Supplied text
--- START ---

Sites WITHOUT internet access
On your laptop (or a machine that HAS the Internet access)
$ docker pull ovishpc/ldms-dev
$ docker pull ovishpc/ldms-samp
$ docker pull ovishpc/ldms-agg
$ docker pull ovishpc/ldms-maestro
$ docker pull ovishpc/ldms-ui
$ docker pull ovishpc/ldms-grafana
$ docker save ovishpc/ldms-dev > ovishpc-ldms-dev.tar
$ docker save ovishpc/ldms-samp > ovishpc-ldms-samp.tar
$ docker save ovishpc/ldms-agg > ovishpc-ldms-agg.tar
$ docker save ovishpc/ldms-maestro > ovishpc-ldms-maestro.tar
$ docker save ovishpc/ldms-ui > ovishpc-ldms-ui.tar
$ docker save ovishpc/ldms-grafana > ovishpc-ldms-grafana.tar
# Then, copy these tar files to the site
On the site that has NO Internet access
$ docker load < ovishpc-ldms-dev.tar
$ docker load < ovishpc-ldms-samp.tar
$ docker load < ovishpc-ldms-agg.tar
$ docker load < ovishpc-ldms-maestro.tar
$ docker load < ovishpc-ldms-ui.tar
$ docker load < ovishpc-ldms-grafana.tar
Then, the images are available locally (no need to docker pull
).

--- END ---

Exercise prompt
List every .tar file that the docker save commands write in the supplied text on sites without internet access.

Excerpted records
--- START ---

Computed values

| formula | system | functional | remark | result |
|---|---|---|---|---|
| clean tungsten (110) surface | reaction SiMe2(nOct)(NMe2) → SiMe2(nOct)* + NMe2* (SiMe2(nOct)(NMe2) = (dimethylamino)dimethyl(octyl)silane), 1.48 nm² surface unit cell, gas-phase pressure of 10 Pa | transition-state theory on rev-vdW-DF2//r2SCAN+rVV10 | this method missed its lab check on sticking probabilities; a lower path may exist; crowded by its periodic images; with estimated vibrations | log10 of the net rate per site in s⁻¹ at 150 °C, ignoring competing reactions 3.9; log10 of the net rate per site in s⁻¹ at 250 °C, ignoring competing reactions 4.2; log10 of the net rate per site in s⁻¹ at 350 °C, ignoring competing reactions 4.1; log10 of the net rate per site in s⁻¹ at 450 °C, ignoring competing reactions 2.8 |
| bond-breaking step that turns adsorbed CH3CH(CH2)NC(CH3)N into adsorbed CH3C(N)NCH(CH2)CH2 plus hydrogen adatom on Al/Co-terminated CoAl(110) | - | RPBE//rev-vdW-DF2 | - | forward activation barrier from the adsorbed reactant 1.31 eV |
| Ga-Zn-O in the amorphous phase (Ga:Zn at. ratio 5:1) | O atom (bonded to 3 Ga; 2.94 Å from the defect) at interstitial H (charge +1; as a hydroxyl; nearest metals Ga at 2.4 Å, Zn at 2.4 Å, Ga at 2.6 Å, Ga at 3.1 Å and Ga at 3.2 Å) | r2SCAN meta-GGA | such values missed their lab check; a learned potential made the glass | electric quadrupole coupling constant C_Q of the O-17 nucleus 5.57 MHz; asymmetry parameter η of the electric field gradient tensor 0.28 |
| amorphous-phase InGaZnO4 | H atom (of a hydroxyl; nearest O at 0.978 and 1.97 Å; its O has Zn at 1.96 Å (which has 5 O), Zn at 2.10 Å (4 O), In at 2.25 Å (5 O)) at interstitial H (charge -1; as a hydroxyl; nearest metals Zn at 2.4 Å, In at 2.6 Å, In at 2.6 Å, Zn at 2.8 Å and In at 3.2 Å) | HSE06 on r2SCAN geometries | such values missed their lab check, which had only other elements; a learned potential made the glass; it may ionize in a larger cell; metals trap two of the electrons, and in HSE06 such forms are almost never as stable as charge +1; includes a lasting rearrangement of the glass | electric quadrupole coupling constant C_Q of the ²H nucleus 0.258 MHz; asymmetry parameter η of the electric field gradient tensor 0.06 |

* K2BaMnV2O8 (P-3m1): r2SCAN+U modulus of rigidity (G) 38 GPa, tensile modulus 96 GPa
* AgIn2AsSe2 (I-4m2): r2SCAN meta-GGA modulus of rigidity (G) 17 GPa, tensile modulus 47 GPa
* Fe2CoAl (F-43m): r2SCAN meta-GGA modulus of rigidity (G) 63 GPa, tensile modulus 168 GPa
* FeCoNi3 (Cmcm, no. 63): r2SCAN meta-GGA modulus of rigidity (G) 98 GPa, tensile modulus 254 GPa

We ran DD-RSH-CAM on CuInSe$_4$Si (I$\bar{4}$) and found that its calculated electronic band gap is 2.5 eV.
When IrPtRhTi (Pmmm) (uniaxial strain ε = +1.5% along [100]) is calculated with r²SCAN, the calculated electronic band gap is 0.0 eV.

Simulation summary

- NNbO (C2/m): GGA-PBEsol low-frequency dielectric constant 58.1
- Mg₂InN (magnesium indium nitride) (R-3m): GGA-PBEsol (remark: without LO-TO splitting) ω_max(Γ) 489 cm^-1
- intermetallic Ta₂Tl (I4/mmm): GGA-PBEsol density of electronic states g(E) within roughly 0.2 eV on either side of the Fermi level 0.710 states/eV per atom, average band velocity magnitude at EF 3.936 10⁵ m/s
- MoNbS2Se2 (P-6m2): HSE06+D3(BJ) density of electronic states g(E) within roughly 0.2 eV on either side of the Fermi level 0.385 states/eV per atom
- Zr₃B₄ (zirconium boride) (Immm), at the lattice parameters of Nb₃B₄: HSE density of electronic states g(E) within roughly 0.2 eV on either side of the Fermi level 0.334 states/eV per atom
- BaSrFe₂O₆ (barium strontium iron oxide) (Fm-3m): SCAN+rVV10 formation enthalpy -2.35 eV atom⁻¹
- Hg₅MgSe₄Te₂ (P31m): AM05 average volume per atom 30.0 Å3/atom
- Ca₃Nb₂O₈ (calcium niobium oxide) (R-3m): r2SCAN+rVV10 CBM effective mass 0.47 m0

| Crystal | Space group | Functional | Calculated VBM–CBM gap [eV] |
|---|---|---|---|
| monoclinic InSbF6 | C2/m | PBEsol+D3(BJ) | 2.91 |
| tetragonal Cu2InAlSe4 | I-4 | DD-PBE0 | 1.18 |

DFT results

Calculations on a Ge atom occupying a C lattice site (site 4 of 8) in trigonal Ta4MoSi3C8 (space group No. 156) (1 in 24) with HSE06 yield a mean density of states in a window of roughly ±0.4 eV centred on E_F of 0.286 states/eV per atom.
With SOGGA, we obtain for the (100) surface of tetragonal Mn-Ga-Al compound MnGaAl2 (space group No. 139) (3.7 Å film) a total magnetic moment per atom of 0.30 μB per atom.
Calculations on a freestanding sheet of monoclinic WSSe (space group No. 6) (1 layer) with HSE06+D3(BJ) yield an electron effective mass m* of 0.31 mₑ.
Calculations on the (001) surface of orthorhombic Au-Ag-Ga compound Au5Ag6Ga (space group No. 71) (6.0 Å film) with r2SCAN+SOC (remark: doubtful: it includes the strain energy of another functional's geometry) yield a surface energy of 1.07 J/m2.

--- END ---

Reply
- ovishpc-ldms-dev.tar
- ovishpc-ldms-samp.tar
- ovishpc-ldms-agg.tar
- ovishpc-ldms-maestro.tar
- ovishpc-ldms-ui.tar
- ovishpc-ldms-grafana.tar